- _EXERCISE GOAL_: Scan the records beneath this line for the line holding "R3 ordering, 46%" and the line holding "rhombohedral scandium oxide", then transcribe exactly those two and all lines between.

- _SOURCE MATERIAL_:

formula  space group  system  functional  remark  result  experimental value
rhombohedral MgCdSe₂  R3m, rhombohedral  +0.5% (101̄0) biaxial strain  r²SCAN  -  lowest optical phonon frequency at Γ (imaginary shown as negative) 45.36 cm-1; average ε_∞ 5.213; static refractive index n(0) averaged over directions 2.283  -
orthorhombic LiAuS₂  Pnnm, orthorhombic  -  mBJ  -  electron effective mass 0.84 mₑ  -
trigonal Mn₅Sb₃O₁₄  P31m, trigonal  -  PBE+U  -  atomic volume 15.1 Å³/atom  -
trigonal YLuO₃  P3̄m1, trigonal  +1% (0001) biaxial strain  PET-MAD-S 1.6 (machine-learned potential)  -  strain energy E_s 2.561 meV per atom; mean biaxial stress (tension positive) 3.051 GPa  -
brookite (titanium dioxide)  -  -0.5% uniaxial deformation along [010]  PBE  -  longest center-to-vertex distance in the Ti coordination polyhedron 2.093 Å; average lateral strain 0.172 %  -
rhombohedral MnTi₂HfO₆  R3, rhombohedral  -  LDA  doubtful: it includes the strain energy of another functional's geometry  formation enthalpy -3.12 eV per atom  -
trigonal PbSiCSn  P3m1, trigonal  -  PBE  -  density of states within about 0.4 eV of the Fermi energy 0.346 states/eV per atom  -
rhombohedral InGa₂AlO₆  R3, rhombohedral  R3 ordering, 46% unlike pairs  PBE0@PBE  -  computed energy band gap 4.43 eV  -
rhombohedral scandium oxide  R3̄c, rhombohedral  -  PBEsol  without LO-TO splitting  highest-frequency Γ mode without LO–TO splitting 638 cm-1  Sc2O3 (Ia-3): highest zone-centre phonon = 669 cm⁻¹ (powder, Raman)
CdCl2-type CoCl2  R-3m  -2.25% biaxial strain in the (0001) plane  r²SCAN  -  magnetization M 1.00 μB per atom  -
orthorhombic HfZrTi₂O₈  Pmm2, orthorhombic  +2.4% uniaxial deformation along [001]  PBEsol  without LO-TO splitting  highest-frequency Γ mode without LO–TO splitting 690 cm-1  -
monoclinic BaLuAl₄Ge₄  P2/m, monoclinic  -  SevenNet-0 (machine-learned potential)  -  bulk modulus B_0 56 GPa  -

- _TASK RESULT_:
rhombohedral InGa₂AlO₆  R3, rhombohedral  R3 ordering, 46% unlike pairs  PBE0@PBE  -  computed energy band gap 4.43 eV  -
rhombohedral scandium oxide  R3̄c, rhombohedral  -  PBEsol  without LO-TO splitting  highest-frequency Γ mode without LO–TO splitting 638 cm-1  Sc2O3 (Ia-3): highest zone-centre phonon = 669 cm⁻¹ (powder, Raman)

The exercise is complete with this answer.